Pavement Condition Index Scanning
Laser-Equipped Trucks Take Pavement Distress Data
Rocklin is going high tech to assess the condition of City-maintained streets and plan for future improvements. On Monday, April 27, City contractors began a Pavement Condition Index (PCI) Scan, utilizing laser scanners equipped to trucks to take pavement distress data for each of the 565 lane miles in Rocklin.
The laser takes thousands of data points and compiles them to determine the overall condition of each street and lane in the City. The scan will last two to three weeks, and the data collected will inform a five-year work plan.
“This scan will assess current pavement conditions to help strategize road repair and maintenance.

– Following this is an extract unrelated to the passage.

{"compound": "trigonal CoNi3Ge2", "space_group": "P3m1, no. 156", "method": "r²SCAN", "remark": "doubtful: it includes the strain energy of another functional's geometry", "formation energy [eV per atom]": -0.17}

Our goal is to continue providing safe streets for our residents, and this will help us accomplish that effectively,” Myron Phouaypha, Assistant Civil Engineer, said.
The PCI gives each street a pavement distress rating in the form of a numerical grade from 0-100. A score of 90 or higher is excellent with little distress, a grade of 80-89 is very good with slight distress, and so on. The roads with the lowest scores will be prioritized for maintenance.
Updated surface distress data must be collected on all street segments in order to be eligible for state and federal roadway funding. The services are paid for by a gasoline sales tax from the SB-325 Fund and the General Fund.